Voice assistants are wide software. In the industry we call it the ‘long tail’ of functionality. There are hundreds of ‘tasks’ that your Alexa or Google assistant can perform for you. You probably don’t know that most of them even exist. But not knowing that these tasks exist costs you nothing. The fact that you can buy pizzas via Alexa has no impact on your ability to get news briefs. You can do either without ever engaging with the other. 

This ‘long tail’ attribute makes voice assistants extremely wide software. Alexa can do hundreds of things which could be stand alone applications. But the trade off is that voice assistants are extremely vast and don’t do anything particularly well. Over the time the ‘main’ functionalities will be refined and optimized. But Voice assistants will always suffer from the ‘long tail’ problem in that they have extremely wide feature sets. 

Wide software spreads across multiple domains. More domains means  leaky abstractions and mapping software. 

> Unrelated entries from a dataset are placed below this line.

NiCr4Si10 in I4/mmm; ML-r2SCAN meta-GGA; elastic constant (C33): 400 GPa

tetragonal ZrO2(001)/orthorhombic Pd2B(010) by ML-r2SCAN+rVV10 (remark: this method failed a lab check) => interfacial work of separation 1.06 J/m²
Ca8Ag4Ge3Ru3 (Pmma) by ML-r2SCAN => plasma frequency ω_p 2.31 eV
amorphous Y69Si31 oxide by ML-r2SCAN (remark: a learned potential made the glass) => estimated bandgap energy with band tails included 4.42 eV
Ho2FeRuRh4B2 (P4/mbm) by ML-r2SCAN => bulk modulus B 201 GPa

Approximate values from a learned model for known or invented materials (not calculations):

[ML-DFT-r2SCAN] melt-quenched amorphous NiCuSiB (atomic ratio Ni:Cu:Si:B = 41:9:22:28) (remark: a learned potential made the glass; the modulus is about 15% above a fully relaxed glass's): Young modulus = 158 GPa
[ML-r2SCAN+rVV10] melt-quenched amorphous Hf–Sc–O (31.9 at.% Hf, 1.7 at.% Sc and 66.4 at.% O) (remark: a learned potential made the glass): Young modulus = 151 GPa
[ML-r2SCAN+rVV10] melt-quenched amorphous TiGeSeS (atomic ratio Ti:Ge:Se:S = 24:25:41:10) (remark: a learned potential made the glass): Young modulus = 41.7 GPa
[ML-r2SCAN+rVV10] melt-quenched amorphous Bi–Pb–O (23.8 at.% Bi, 20.3 at.% Pb and 55.9 at.% O) (remark: a learned potential made the glass): Young modulus = 30.5 GPa
[ML-r2SCAN+rVV10] melt-quenched amorphous Hf–Mg–O–N (31.1 at.% Hf, 7.8 at.% Mg, 43.4 at.% O and 17.7 at.% N) (remark: a learned potential made the glass): Young modulus = 156 GPa
[ML-r2SCAN+rVV10] melt-quenched amorphous Hf–K–W–O (16.2 at.% Hf, 9.9 at.% K, 9.2 at.% W and 64.8 at.% O) (remark: a learned potential made the glass): Young modulus = 56 GPa
[ML-DFT-r2SCAN] a-LaP (atomic ratio La:P = 84:16) (remark: a learned potential made the glass; the modulus is about 15% above a fully relaxed glass's): Young modulus = 33.8 GPa
[ML-r2SCAN+rVV10] melt-quenched amorphous Hf–Zr–Al–O–N (31.4 at.% Hf, 5.4 at.% Zr, 1.9 at.% Al, 30.6 at.% O and 30.6 at.% N) (remark: a learned potential made the glass): Young modulus = 164 GPa
[ML-r2SCAN+rVV10] amorphous Hf67W30Al3 oxynitride with 50% N (remark: a learned potential made the glass): Young modulus = 145 GPa
[ML-DFT-r2SCAN] amorphous Pb52Hf22Si19B7 (remark: a learned potential made the glass; the modulus is about 15% above a fully relaxed glass's): Young modulus = 44.6 GPa
[ML-DFT-r2SCAN] melt-quenched amorphous CoB (atomic ratio Co:B = 58:42) (remark: a learned potential made the glass; the modulus is about 15% above a fully relaxed glass's): Young modulus = 226 GPa
[ML-r2SCAN+rVV10] amorphous Ge89Ba11 oxide (remark: a learned potential made the glass): Young modulus = 50.5 GPa
[ML-r2SCAN+rVV10] melt-quenched amorphous YScSiSe (atomic ratio Y:Sc:Si:Se = 55:24:15:6) (remark: a learned potential made the glass): Young modulus = 57 GPa
[ML-r2SCAN+rVV10] melt-quenched amorphous BN:H (70 at.% B, 10 at.% N and 20 at.% H, 1.824 g/cc) (remark: a learned potential made the glass): Young modulus = 160 GPa
[ML-r2SCAN+rVV10] melt-quenched amorphous Te–Si–O (19 at.% Te, 14.3 at.% Si and 66.7 at.% O) (remark: a learned potential made the glass): Young modulus = 51.9 GPa
[ML-r2SCAN+rVV10] melt-quenched amorphous Hf–Lu–Si–B–O (23.4 at.% Hf, 8 at.% Lu, 2.1 at.% Si, 1.4 at.% B and 65.1 at.% O) (remark: a learned potential made the glass): Young modulus = 134 GPa
[ML-r2SCAN+rVV10] melt-quenched amorphous Hf–Zr–Mg–O (17.1 at.% Hf, 14.4 at.% Zr, 2.7 at.% Mg and 65.8 at.% O) (remark: a learned potential made the glass): Young modulus = 143 GPa
[ML-r2SCAN+rVV10] melt-quenched amorphous Si–Ge–Ba–O (24.1 at.% Si, 7.8 at.% Ge, 2 at.% Ba and 66 at.% O) (remark: a learned potential made the glass): Young modulus = 58 GPa
[ML-DFT-r2SCAN] amorphous Co56Y26P18 (remark: a learned potential made the glass; the modulus is about 15% above a fully relaxed glass's): Young modulus = 103 GPa
[ML-DFT-r2SCAN] a-NiPd (atomic ratio Ni:Pd = 91:9) (remark: a learned potential made the glass; the modulus is about 15% above a fully relaxed glass's): Young modulus = 123 GPa
[ML-r2SCAN+rVV10] melt-quenched amorphous WAlH (atomic ratio W:Al:H = 53:32:15, 2.170 g/cc) (remark: a learned potential made the glass): Young modulus = 189 GPa
[ML-r2SCAN+rVV10] amorphous C55H13B20Y12 at 2.224 g/cm³ (remark: a learned potential made the glass): Young modulus = 188 GPa
[ML-r2SCAN+rVV10] melt-quenched amorphous TiCNH (atomic ratio Ti:C:N:H = 61:4:10:25, 2.010 g/cc) (remark: a learned potential made the glass): Young modulus = 130 GPa
[ML-r2SCAN+rVV10] melt-quenched amorphous Zn–Si–O (29.9 at.% Zn, 13.4 at.% Si and 56.7 at.% O) (remark: a learned potential made the glass): Young modulus = 82 GPa
[ML-r2SCAN+rVV10] melt-quenched amorphous Y–Bi–O (27.6 at.% Y, 12.4 at.% Bi and 60 at.% O) (remark: a learned potential made the glass): Young modulus = 80 GPa
[ML-r2SCAN+rVV10] melt-quenched amorphous Ta–Ti–O (22 at.% Ta, 7.7 at.% Ti and 70.3 at.% O) (remark: a learned potential made the glass): Young modulus = 96 GPa
[ML-r2SCAN+rVV10] amorphous Pb61Sr33P6 oxide (remark: a learned potential made the glass): Young modulus = 34.2 GPa
[ML-r2SCAN+rVV10] melt-quenched amorphous Si–Hf–O (19 at.% Si, 14.3 at.% Hf and 66.7 at.% O) (remark: a learned potential made the glass): Young modulus = 83 GPa
[ML-r2SCAN+rVV10] melt-quenched amorphous SiTeSe (atomic ratio Si:Te:Se = 19:53:28) (remark: a learned potential made the glass): Young modulus = 15.0 GPa
[ML-DFT-r2SCAN] amorphous Co59Hf21Ni13Fe7 (remark: a learned potential made the glass; the modulus is about 15% above a fully relaxed glass's): Young modulus = 141 GPa
[ML-r2SCAN+rVV10] amorphous B36Al30Y20P14 oxide (remark: a learned potential made the glass): Young modulus = 81 GPa
[ML-r2SCAN+rVV10] melt-quenched amorphous Ge–Hf–O–N (28.7 at.% Ge, 5.9 at.% Hf, 58.3 at.% O and 7.2 at.% N) (remark: a learned potential made the glass): Young modulus = 70 GPa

Deep software focuses on a single domain. Perhaps it is an order book or a workflow execution engine. Deep software has a clear purpose and domain. Wide software does everything. 

Over time deep software converges on clean abstractions and easy to understand code. Wide software on the other hand is never finished. Wide software is naturally expansive. There is always a reason to add a new functionality to a voice assistant. And in fact there is no real barrier to entry. Adding a new functionality to a voice assistant is a net positive to the system as a whole. The negatives of adding a new domain are already baked in and many customers will enjoy the new functionality. 

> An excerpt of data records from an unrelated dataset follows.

Learned estimates of DFT results

With ML-r²SCAN, we obtain for Si2SnGeO3 in I213 a G-modulus of 17.7 GPa.
With ML-r²SCAN, we obtain for Ag₂MgGeS₄ in Pc, #7 a G-modulus of 15.7 GPa.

1. BaB4Se7 (Pmn2_1): ML-HSE06 hybrid DFT estimated band gap 3.1 eV
2. rhombohedral Al2O3 (0001) grown on Rb2S (111): ML-r2SCAN+rVV10 (remark: this method failed a lab check) work of separation 1.3 J/m²
3. Zn5In2Te8 (1 2 -3) (P2): ML-r2SCAN+rVV10 surface energy 0.5 J/m²
4. Cd2TeSe (I-42d), substitutional Sb on the Te site, growth conditions giving the lowest defect formation energy: ML-r2SCAN+rVV10 with HSE06 band edges (remark: further charges may be stable) formation energy with Fermi level in mid gap 0.9 eV
5. Li5YS4 (Cmcm), temperature: 300: ML-r2SCAN meta-GGA mean lattice thermal conductivity with one isotope of each element at 300 K by the Boltzmann equation in r2SCAN 3 W/(m K)
6. KNdTe2 (10-14)/GaAs (110) junction: ML-r2SCAN+rVV10 with HSE06 band edges (remark: 4f levels left out) valence offset (film less substrate) -0.2 eV
7. amorphous P45S32Te23: ML-r2SCAN+rVV10 (remark: a learned potential made the glass) Young's modulus 18 GPa
8. IrGe2 (C2/m): ML-DFT-LDA bulk modulus 169 GPa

LiAgSnCl6 (lithium silver tin chloride) [R-3m], (12-32) surface plane
functional: ML-r²SCAN
surface energy: 0.1 J/m²

amorphous Ta58Al37Zr5 oxide
functional: ML-r²SCAN with HSE06's shift
remark: a learned potential made the glass; this method failed a lab check
estimated Tauc gap: 4.8 eV

interface of In0.25Ga0.75As0.625P0.375 with GaAsP (P content 18.75%) on a (110) Ga substrate
functional: ML-HSE06 + spin-orbit coupling
remark: this method failed a lab check
electron barrier from the first layer into the second: 0.1 eV

GaHf2N3 (gallium hafnium nitride) [P-3m1], (10-12) surface plane
functional: ML-RPBE
adsorption energy of H by RPBE: -0.3 eV

In0.9375Ga0.0625As/In0.625Al0.375As on InP(001)
functional: ML-HSE06 + spin-orbit coupling
remark: this method failed a lab check
electron barrier from the first layer into the second: 0.5 eV

Ca2RhSiO6 [I41md]
functional: ML-HSE
estimated band gap: 0.8 eV

Rb4ZnP2 (rubidium zinc phosphide) [R-3m]
functional: ML-HSE
electronic permittivity: 4.2

monolayer ZrSe3 on Sc(10-10)
functional: ML-r²SCAN+rVV10
unrelaxed work of separation: 5.6 J/m²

Deep software can be finished. It can solve a problem in one domain and be done. Hadoop is an example. No one has heard about miraculous developments in HDFS this decade. Hadoop is essentially feature complete and in maintenance mode. In reality development continues, but is it really new stuff or refinements?

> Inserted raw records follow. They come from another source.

Properties predicted by machine learning for known or invented materials.

ML-r2SCAN, quasi-harmonic to first order run on Pt2K (space group Cmme) finished: r²SCAN orientation-averaged coefficient of linear thermal expansion at 300 K = 13.6 10⁻⁶/K
ML-r²SCAN run on Au3ScO6 (space group R-3m) finished: ε_∞ (r2SCAN) = 6.08
ML-r²SCAN run on K3ClO5 (space group Cmcm) finished: electron band mass = 0.76 m₀
ML-r²SCAN run on Au17Pt6Sn2Ba18 (space group Amm2) finished: bulk modulus = 42.6 GPa
an ML model of a dielectric-dependent hybrid+SOC run on interface of Ag0.5K0.5NbO3 with Ba0.5Sr0.5Sn0.25Ti0.75O3 on NdScO3(001) (remark: this method failed a lab check) finished: hole barrier from the first layer into the second layer = 0.33 eV
ML-HSE06 run on AgInGeTe4 (space group I-4), Al on Ge's site (remark: further charges may be stable) finished: (0/-) defect level above the top of the valence band = 0.01 eV
ML-r2SCAN+U run on PaCoSr4O8 (space group Cmmm) finished: modulus of elasticity in shear = 63 GPa
ML-r2SCAN with HSE06's shift run on Si0.5B0.42P0.08Ox glass (remark: a learned potential made the glass; this method failed a lab check) finished: predicted Tauc gap = 8.09 eV
ML-HSE06 run on CoZnSi2O6 (space group C2/c) finished: predicted bandgap = 4.49 eV
ML-r2SCAN with hybrid band edges run on Sc0.9Ti0.1O1.55 on an InGaAs2 substrate (remark: a learned potential made the glass; this method failed a lab check) finished: electron tunneling barrier = 2.57 eV
ML-r²SCAN run on Sc2Ti2N3 (space group C2/m), (310) surface finished: DFT-r2SCAN adsorption energy of atomic sulfur = -3.69 eV
ML-r2SCAN and r2SCAN+rVV10 run on MgCa2Sb2 (space group Cmc21) finished: static k value = 16.1
ML-r²SCAN run on crystalline WPtN2 on Al2O3 (remark: a learned potential made the glass) finished: unrelaxed work of adhesion = 1.47 J/m^2
ML-r²SCAN run on AgYS2 (space group P43212) finished: effective mass (holes) = 1.00 m₀
ML-r2SCAN+rVV10 run on C16H16F2O2Sn (space group P-1) finished: modulus of elasticity in shear = 4.9 GPa
ML-r²SCAN run on Zn6Cu5Ni (space group P-3m1) finished: intrinsic resistivity at 300 K = 5.4 μΩ-cm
formula; symmetry; theory; estimated band gap [eV]
Ba16Ag15Sb15BiH; Amm2; ML-HSEsol; 0.36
Estimates, from a fitted model

Columns: ML-estimated Debye temperature [K]; ML-estimated formation enthalpy [eV atom⁻¹]; ML-estimated melting point [kelvins]; ML-estimated compression modulus [gigapascals]; ML-estimated volume per atom [Å³]
KSb2Rh2, 194, -0.53, 1323, 39.4, 24
Ti2CSe, 621, -1.21, 2540, 172, 13.4
FeHfSb, 291, -0.50, 1800, 126, 18.4
Sc2SO, 540, -2.65, 2343, 140, 14.1
Dy-V-Al compound DyV6Al6, 518, -0.31, 1738, 130, 15.7
Mo4Re2Hf8, 263, -0.25, 2171, 169, 18.9
La(GaMo)2, 259, -0.33, 1602, 110, 19.4
Ni-Al-In compound NiAl2In, 365, -0.34, 1078, 97, 16.5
Si3N4 (10-10) (P31c) on top of BaSnF6 (11-20) (R-3) was studied in ML-r2SCAN+rVV10 with HSE06 band edges, where its VBO (Si3N4 relative to BaSnF6) equals 4.71 eV.
Within ML-r2SCAN+rVV10 with HSE06 band edges, CuGaSe2 (101) (I-42d) on top of CsICl2 (12-32) (R-3m) is found to have a VBO (CuGaSe2 relative to CsICl2) of 1.51 eV.
SnO2 (110) (P4_2/mnm) on top of Sr2Ta2O7 (010) (Cmcm), fit 2 was studied in ML-r2SCAN+rVV10 with HSE06 band edges, where its VBO (SnO2 relative to Sr2Ta2O7) equals -1.52 eV.
R-3m RbNdSe2(10-14) on Cmcm Al2TiO5(010) was studied in ML-r2SCAN+rVV10 with HSE06 band edges (remark: 4f levels left out), where its VBO (RbNdSe2 relative to Al2TiO5) equals 3.15 eV.
F-43m GaAs(110) on P63/mmc LiO(0001) was studied in ML-r2SCAN+rVV10 with HSE06 band edges, where its VBO (GaAs relative to LiO) equals -0.02 eV.
Within ML-r2SCAN+rVV10 with HSE06 band edges, SrN2O6 (100) (Pa-3) on top of Si (110) (Fd-3m), fit 2 is found to have a VBO (SrN2O6 relative to Si) of -4.63 eV.
Within ML-r2SCAN+rVV10 with HSE06 band edges, BeO (11-20) (P6_3mc) on top of ZnGeP2 (110) (I-42d) is found to have a VBO (BeO relative to ZnGeP2) of -3.57 eV.
Within ML-r2SCAN+rVV10 with HSE06 band edges, Pna21 CdP2(100) on F-43m SiGe(110), fit 2 is found to have a VBO (CdP2 relative to SiGe) of -0.93 eV.
C2/c ZrMo2O8(001) on Pm-3m CsCl(110) was studied in ML-r2SCAN+rVV10 with HSE06 band edges, where its VBO (ZrMo2O8 relative to CsCl) equals -1.20 eV.
Ag2SiS3 (10-1) (P2_1/c) on top of NaCl (100) (Fm-3m) was studied in ML-r2SCAN+rVV10 with HSE06 band edges, where its VBO (Ag2SiS3 relative to NaCl) equals 2.01 eV.
Within ML-r2SCAN+rVV10 with HSE06 band edges, Xe (100) (Fm-3m) on top of BaGeF6 (10-10) (R-3m) is found to have a VBO (Xe relative to BaGeF6) of 2.69 eV.
Within ML-r2SCAN+rVV10 with HSE06 band edges, ZnGa2O4 (111) (Fd-3m) on top of Al2O3 (0001) (R-3c) is found to have a VBO (ZnGa2O4 relative to Al2O3) of 0.33 eV.
HfO2 (001) (P4_2/nmc) on top of AlNbO4 (001) (C2/m) was studied in ML-r2SCAN+rVV10 with HSE06 band edges, where its VBO (HfO2 relative to AlNbO4) equals -0.23 eV.
Within ML-r2SCAN+rVV10 with HSE06 band edges, NbFeSb (110) (F-43m) on top of Lu2O3 (110) (Ia-3) is found to have a VBO (NbFeSb relative to Lu2O3) of 3.11 eV.
P42/mnm ZnF2(100) on I41/amd BaCu2O2(112) was studied in ML-r2SCAN+rVV10 with HSE06 band edges, where its VBO (ZnF2 relative to BaCu2O2) equals -3.92 eV.
Fm-3m SrCl2(110) on R-3m Th3N4(0001) was studied in ML-r2SCAN+rVV10 with HSE06 band edges, where its VBO (SrCl2 relative to Th3N4) equals -3.18 eV.
Fm-3m BaF2(111) on Fd-3m C(100) was studied in ML-r2SCAN+rVV10 with HSE06 band edges, where its VBO (BaF2 relative to C) equals -3.16 eV.
Within ML-r2SCAN+rVV10 with HSE06 band edges, Fd-3m ZnGa2O4(111) on P3121 AlAsO4(0001) is found to have a VBO (ZnGa2O4 relative to AlAsO4) of 1.33 eV.
ZnF2 (110) (P4_2/mnm) on top of V2O5 (001) (P2_1/m) was studied in ML-r2SCAN+rVV10 with HSE06 band edges, where its VBO (ZnF2 relative to V2O5) equals -0.10 eV.
Ba3V2O8 (0001) (R-3m) on top of SrCu2O2 (100) (I4_1/amd) was studied in ML-r2SCAN+rVV10 with HSE06 band edges, where its VBO (Ba3V2O8 relative to SrCu2O2) equals -2.52 eV.
AlP (111)A (F-43m) on top of BN (0001) (P6_3/mmc) was studied in ML-r2SCAN+rVV10 with HSE06 band edges, where its VBO (AlP relative to BN) equals 1.93 eV.
AlF3 (01-12) (R-3c) on top of GeAsSe (001) (Pnna) was studied in ML-r2SCAN+rVV10 with HSE06 band edges, where its VBO (AlF3 relative to GeAsSe) equals -6.62 eV.
SrF2 (111) (Fm-3m) on top of SnO2 (100) (P4_2/mnm) was studied in ML-r2SCAN+rVV10 with HSE06 band edges, where its VBO (SrF2 relative to SnO2) equals -1.90 eV.
Within ML-r2SCAN+rVV10 with HSE06 band edges, F-43m GaP(110) on R-3c Al2O3(01-12) is found to have a VBO (GaP relative to Al2O3) of 3.52 eV.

Wide software cannot be ‘finished’. Wide software is an infinite sinkhole. Adding more code makes the sinkhole more valuable so more code keeps getting added. There is no real way to ‘solve’ the problems of wide software. You can partition wide software such that each domain exists separately. But if you allow one domain to reference another, now you are back into the pit. 

Software Leviathans which I’ve discussed in another post (https://www.sledgeworx.io/software-leviathans/) are wide software. Supporting more domains typically increases the value of the leviathan as a whole. A voice assistant which can order dry cleaning is better than an assistant that can’t order dry cleaning. Overall there isn’t a trade off between the two. One has an additional ‘ability’ with no downside to adding that ability. You would have to make a voice assistant that only handled one domain to escape this constraint. 

Wide Software isn’t magical. Wide software does too many things to be incredible at any of them. Since there are countless features the team has to spend a lot of time making sure they don’t break anything. In software leviathans not breaking things is particularly difficult because nobody actually knows what all the features are. 

Since wide software is always being pushed to add something new. Energy and design focus are constantly shifted towards new features and problem domains. New domains expect old domains to support new features. 

Wide software suffers another problem which is that even if some domains in the project are invested in continually say music for example. Even if music functionality is iterated on again and again. That particular domain being awesome doesn’t change the flavor of the beast. It is still a ball of mud, dirt, rocks, etc.